TO DO:
a) According to the text on ESD protection for logic inputs, what is the transmitter power of a cellular phone?
b) Decide whether each of these statements agrees with the text on ESD protection for logic inputs, answering yes or no and quoting the deciding words: (i) Most power supplies can both source and sink current. (ii) Zeners are relatively hard and fast. (iii) Some TVS diodes are rated for lightning.

TEXT PASSAGE:
In AofE there are current-limiting resistors for logic gate input protection against ESD :

logic, ESD protection, diode clamps, current limiting resistors

There can be current injection into the supply/ground via the external diode array or via the internal ESD protection.

Most power supplies are not 2-quadrant (source and sink) so there could be an over-voltage resulting in MCU or voltage regulator malfunction (oscillation) or destruction.

An ESD transient will be acceptable for that circuit but EFT or lightning may be a problem.

RFI may be rectified so if enough energy then the buffer's state will briefly change; there's a 3m antenna wink

A cellular phone is a 2 watt transmitter and can destroy electronics.

luvocean1 wrote:
... and a zenner diode clamping to ground for any voltage spikes.
Zeners are relatively soft and slow.

Consider instead a TVS diode that's hard and fast; some TVS diodes are lightning rated.

luvocean1 wrote:
Any idea folks?

SUPPLIED INFORMATION:
amorphous AlF3, reaction Al* + 3 F* + Hacac(g) → Al vacancy + AlF2(acac)(g) + HF(g) at a top Al atom (originally bonded to 5 F), 1.39 nm² cell by rev-vdW-DF2//r²SCAN+rVV10 (remark: r2SCAN+rVV10 missed its lab check on which materials etch; one site of one small amorphous model) → overall reaction energy per atom removed 2.65 eV
fluorine-terminated bixbyite-type In2O3(111) with a F surface density of 3.4 nm⁻², reaction In* + 3 F* + 2 HCOOH(g) → In vacancy + InF(HCOO)2(g) + 2 HF(g) at a top In atom (originally bonded to 3 O and 3 F), 1.78 nm² cell by ωB97M-V//r²SCAN+rVV10 (remark: r2SCAN+rVV10 missed its lab check on which materials etch) → overall reaction energy per atom removed 5.61 eV
pristine α-Al2O3(0001), reaction Al* + 3 HCl(g) + 2 pyridine(g) → Al vacancy holding 3 H + AlCl3(py)2(g) (py = pyridine) at a top Al atom (originally bonded to 3 O), 1.37 nm² cell by HSE06-D3(BJ)//r²SCAN+rVV10 (remark: not checked against measurements) → overall reaction energy per atom removed -3.72 eV
periodic bulk crystal of MnCl2 (R-3m), etch reaction MnCl2(s) + NH3(g) → MnCl2(NH3)(g) by HSE06-D3(BJ)//r²SCAN+rVV10 (remark: only r2SCAN+rVV10 has a lab check's verdict) → overall reaction energy per atom removed 1.35 eV
LaF3(0001) surface, reaction La* + 3 F* + 2 C2H6(g) → La vacancy + LaF(C2H5)2(g) + 2 HF(g) at a top La atom (originally bonded to 9 F), 1.33 nm² cell by HSE06-D3(BJ)//r²SCAN+rVV10 (remark: r2SCAN+rVV10 missed its lab check on which materials etch) → overall reaction energy per atom removed 11.24 eV
periodic bulk crystal of InF3 (R-3c), etch reaction InF3(s) + CH4(g) → InF2(CH3)(g) + HF(g) by ωB97M-V//r²SCAN+rVV10 (remark: only r2SCAN+rVV10 has a lab check's verdict) → overall reaction energy per atom removed 3.85 eV
fluorinated β-Ga2O3(010) with 11.6×10¹⁴ F/cm², reaction Ga* + 3 F* + NH3(g) → Ga vacancy + GaF3(NH3)(g) at a top Ga atom (originally bonded to 3 F and 2 O), 1.37 nm² cell by HSE06-D3(BJ)//r²SCAN+rVV10 (remark: not checked against measurements; the surface is metastable, as it has a lower form) → overall reaction energy per atom removed 2.70 eV
TiO2 (rutile, P4₂/mnm, clean (110) surface), reaction Ti* + 4 HCOOH(g) → Ti vacancy holding 4 H + Ti(HCOO)4(g) at a top Ti atom (originally bonded to 5 O), 1.15 nm² cell by rev-vdW-DF2//r²SCAN+rVV10 (remark: r2SCAN+rVV10 missed its lab check on which materials etch; sensitive to the slab's thickness) → overall reaction energy per atom removed -0.70 eV
HfF4(100), reaction Hf* + 4 F* + 3 H2(g) → Hf vacancy + HfH3F(g) + 3 HF(g) at a top Hf atom (originally bonded to 6 F), 1.52 nm² cell by r²SCAN+rVV10 (remark: this method missed its lab check on which materials etch) → overall reaction energy per atom removed 10.64 eV
amorphous ZrF4, reaction Zr* + 4 F* + Sn(acac)2(g) → Zr vacancy + ZrF3(acac)(g) + SnF(acac)(g) at a top Zr atom (originally bonded to 6 F), 1.39 nm² cell by RPBE//r²SCAN+rVV10 (remark: r2SCAN+rVV10 missed its lab check on which materials etch; one site of one small amorphous model) → overall reaction energy per atom removed 0.87 eV
MgCl2(10-14) surface, reaction Mg* + 2 Cl* + 2 HBr(g) → Mg vacancy + MgBr2(g) + 2 HCl(g) at a top Mg atom (originally bonded to 5 Cl), 1.56 nm² cell by RPBE//r²SCAN+rVV10 (remark: r2SCAN+rVV10 missed its lab check on which materials etch) → overall reaction energy per atom removed 1.81 eV
GaF3(01-12) at its fivefold site, reaction Ga* + 3 F* + 3 Al(CH3)3(g) → Ga vacancy + Ga(CH3)3(g) + 3 AlF(CH3)2(g) at a top Ga atom (originally bonded to 5 F), 2.01 nm² cell by ωB97M-V//r²SCAN+rVV10 (remark: r2SCAN+rVV10 missed its lab check on which materials etch) → overall reaction energy per atom removed 1.01 eV
(10-10) surface of fluorinated wurtzite-type ZnO, 11.9 F atoms/nm², reaction Zn* + 2 F* + CH3OH(g) → Zn vacancy + ZnF(OCH3)(g) + HF(g) at a top Zn atom (originally bonded to 4 F and 1 O), 1.34 nm² cell by ωB97M-V//r²SCAN+rVV10 (remark: r2SCAN+rVV10 missed its lab check on which materials etch; the surface is metastable, as it has a lower form) → overall reaction energy per atom removed 3.07 eV
ZnF2(110) with one added ZnF2 unit, reaction Zn* + 2 F* + 2 CH4(g) → Zn(CH3)2(g) + 2 HF(g) at the added Zn atom (originally bonded to 5 F), 1.65 nm² cell by rev-vdW-DF2//r²SCAN+rVV10 (remark: r2SCAN+rVV10 missed its lab check on which materials etch) → overall reaction energy per atom removed 3.47 eV
SnO2(110) (rutile, fluorinated, F coverage 9.3 nm⁻²), reaction Sn* + 4 F* + 2 HCl(g) → Sn vacancy + SnF2Cl2(g) + 2 HF(g) at a top Sn atom (originally bonded to 5 O and 1 F), 1.29 nm² cell by r²SCAN+rVV10 (remark: this method missed its lab check on which materials etch; sensitive to the slab's thickness) → overall reaction energy per atom removed 5.16 eV
amorphous HfO2 with 6.7 F per nm², reaction Hf* + 4 F* + HCl(g) → Hf vacancy + HfF3Cl(g) + HF(g) at a top Hf atom (originally bonded to 5 F and 1 O), 1.19 nm² cell by RPBE//r²SCAN+rVV10 (remark: r2SCAN+rVV10 missed its lab check on which materials etch; one patch of a glass that a learned potential made; the surface is metastable, as it has a lower form) → overall reaction energy per atom removed 1.73 eV
F-terminated m-HfO2(-111) (18.3 F nm⁻²), reaction Hf* + 4 F* + 3 HCOOH(g) → Hf vacancy + HfF(HCOO)3(g) + 3 HF(g) at a top Hf atom (originally bonded to already come out onto the surface, 6.3 Å from its site, and has 6 F), in a rebuilt form of the surface, 1.31 nm² cell by ωB97M-V//r²SCAN+rVV10 (remark: r2SCAN+rVV10 missed its lab check on which materials etch; the surface has many rebuilt forms, and lower ones may exist; the surface is metastable, as it has a lower form) → overall reaction energy per atom removed 3.24 eV
periodic bulk crystal of NiCl2 (R-3m), etch reaction NiCl2(s) + 2 Hdmae(g) → Ni(dmae)2(g) + 2 HCl(g) (dmae = 2-dimethylaminoethoxide) by HSE06-D3(BJ)//r²SCAN+rVV10 (remark: only r2SCAN+rVV10 has a lab check's verdict; another spin state is close in energy) → overall reaction energy per atom removed 2.65 eV
six-coordinated surface site of ScF3(100), reaction Sc* + 3 F* + 3 SiCl4(g) → Sc vacancy + ScCl3(g) + 3 SiFCl3(g) at a top Sc atom (originally bonded to 6 F), 1.62 nm² cell by rev-vdW-DF2//r²SCAN+rVV10 (remark: r2SCAN+rVV10 missed its lab check on which materials etch; includes a rearrangement of the surface; the vacancy's form may be peculiar to r2SCAN+rVV10) → overall reaction energy per atom removed 3.43 eV
HfF4(100) surface, reaction Hf* + 4 F* + Ga(NMe2)3(g) → Hf vacancy + HfF3(NMe2)(g) + GaF(NMe2)2(g) at a top Hf atom (originally bonded to 6 F), 1.52 nm² cell by rev-vdW-DF2//r²SCAN+rVV10 (remark: r2SCAN+rVV10 missed its lab check on which materials etch) → overall reaction energy per atom removed 3.05 eV
Co bulk (P63/mmc), etch reaction Co(s) + HCOOH(g) → Co(HCOO)(g) + 0.5 H2(g) by r²SCAN+rVV10 → overall reaction energy per atom removed 3.60 eV
periodic bulk crystal of SnF4 (I4/mmm), etch reaction SnF4(s) + 2 HCl(g) → SnF2Cl2(g) + 2 HF(g) by rev-vdW-DF2//r²SCAN+rVV10 (remark: only r2SCAN+rVV10 has a lab check's verdict) → overall reaction energy per atom removed 0.67 eV
bulk MgF2 (P42/mnm), etch reaction MgF2(s) + 2 PMe3(g) → MgF2(PMe3)2(g) by HSE06-D3(BJ)//r²SCAN+rVV10 (remark: only r2SCAN+rVV10 has a lab check's verdict) → overall reaction energy per atom removed 2.25 eV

SET OF ANSWERS:
a) 2 watts.

b) (i) No: "Most power supplies are not 2-quadrant (source and sink)". (ii) No: "Zeners are relatively soft and slow." (iii) Yes: "some TVS diodes are lightning rated".